In the 19th century, the Erie Canal that opened New York to the Great Lakes, and the Trans-Continental Railroad connecting the Pacific coast to the northeast, were considered man-made marvels of the world. And the 20th century saw the giant Hoover Dam, the Empire State Building and the Golden Gate Bridge – all completed, coincidentally, in the midst of the Great Depression.
What seems depressed these days is America’s ability to think big.
Now it’s China with the big dreams and the big infrastructure projects inspiring the next generation of builders. It is China exporting its technological and construction know-how to the rest of the world.
Chinese companies and banks are now building and financing most of the world’s current dams, with an estimated 300-plus projects in 74 countries since the year 2000. In Africa, China is behind a veritable boom in dam-building.
The length of China’s vast intercity expressway network surpassed America’s interstate highway in 2011. And in a couple of years, a vast US$10 billion bridge and tunnel network should link Hong Kong to Macau and Zhuhai in Southern China, a modern day marvel and the culmination of Gordon Wu’s dream.

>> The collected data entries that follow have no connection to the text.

orthorhombic GeS [Pnma]
functional: HSEsol
remark: of the electrons alone, at long wavelengths
refraction index: 3.41
optical birefringence: 0.160
experiment: refractive index = 3.267 (at 589 nm)

orthorhombic RbCu2VS4 [Ama2]
functional: PBEsol
average volume per atom: 22.1 A^3/atom
experiment: volume = 22.71 Å³/atom (293 K, diffraction)

rhombohedral CsGeCl3
functional: revTPSS
E_form: -1.39 eV per atom

monoclinic BiVO2(SeO3)2 [P21/c], on the r2SCAN structure
functional: r2SCANh
calculated VBM–CBM gap: 3.25 eV

monoclinic GaBr3 [P21/c]
functional: HSEsol
lattice parameter a: 9.020 Å
unit cell dimension b: 5.797 Å
c: 11.218 Å
unit-cell angle β: 107.86 °

cubic BSb
functional: HSE06
E_form: 0.30 eV per atom

orthorhombic Tl3AsS4 [Pnma]
functional: BEEF-vdW
average volume per atom: 31.8 A^3/atom
experiment: volume = 27.39 Å³/atom (diffraction)

Cs3Sb2Br9 [P-3m1]
functional: r2SCAN0
average volume per atom: 38.4 A^3/atom
experiment: volume = 37.80 Å³/atom (diffraction)

D024 ZrPd3 [P63/mmc]
functional: B3LYP
lattice parameter a: 5.714 Å
c: 9.432 Å
experiment: a = 5.623, c = 9.254 Å (TiNi3 type)

half-Heusler TiNiSn [F-43m]
functional: vdW-DF-cx
longitudinal sound velocity: 5.64 km s⁻¹
vT: 3.15 km s⁻¹
T_Debye: 406 K
experiment: Debye temperature = 417 K (calorimetric, low-temperature specific heat)

orthorhombic NaIn(TeO3)2 [Pbca]
functional: r2SCAN, corrected for spin-orbit coupling
calculated lowest direct bandgap: 3.51 eV

chalcopyrite CuAlS2
functional: r²SCAN
E_form: -0.97 eV per atom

What should be depressing these days for any American visitor is how China’s expressways are brand new, while America’s ageing interstates are crumbling. The US Highway Trust Fund, a federal pot of money for infrastructure upkeep, is teetering on insolvency, a victim of Washington’s political dysfunction.
America still has the world’s largest rail network overall, mostly hauling freight. But China now has by far the world’s most extensive network for high-speed passenger trains, and the construction shows no sign of slowing down. Also, China is exporting its technology, with plans for new routes linking Singapore, Malaysia and Thailand to the Southern Chinese province of Yunnan.
Where is the US high-speed rail system? Stalled on the tracks.
California’s governor, Jerry Brown, an iconoclast and a big-project dreamer, earlier this year ceremonially broke ground on the first leg of a long-delayed high-speed train line that he wants eventually to run the 600km between San Francisco and Los Angeles. The segment Brown was celebrating would cover just 48km, and even that won’t open until 2022.
The entire project has been delayed by lawsuits, land disputes, funding worries, and mostly vociferous opposition from Republican lawmakers who do not want any public funds spent for what they consider a costly boondoggle. Similar objections have helped stall other projects in Florida, Texas and the American midwest.
Of course China’s Communist rulers don’t have to worry about such pesky inconveniences as political opposition, environmental impact statements, public support and democratic checks and balances. In addition, unlike the debt-burdened US, China has a huge cushion of foreign exchange reserves.
At one point, China was building a hundred new airports, along with highways, bridges, new railway terminals, urban subway systems and even whole new cities, often in the middle of nowhere.
At the height of this building boom a few years ago, I asked a Chinese economist friend whether all this building amounted to wasteful spending. I had traveled on largely empty expressways and waited for a train in a nearly deserted new terminal on Hainan island. Did China really need high-speed rail lines and thousands of kilometers of new highways and a hundred new airports?
Maybe not now, the economist told me. But Chinese leaders may be smart to spend the money now while they have it. And in 20 or 30 years, when they do need it, the infrastructure will already have been built.
In the US now, interest rates are at historic lows. Now is the time the government should be borrowing money at low cost to build big projects and repair the infrastructure already there. But a lot has shifted in the 60 years since Gordon Wu was a young engineering student at Princeton. America, I fear, has lost its ability to think big. China is now the land of the dreamers and the builders. And the rest of the world is taking notice.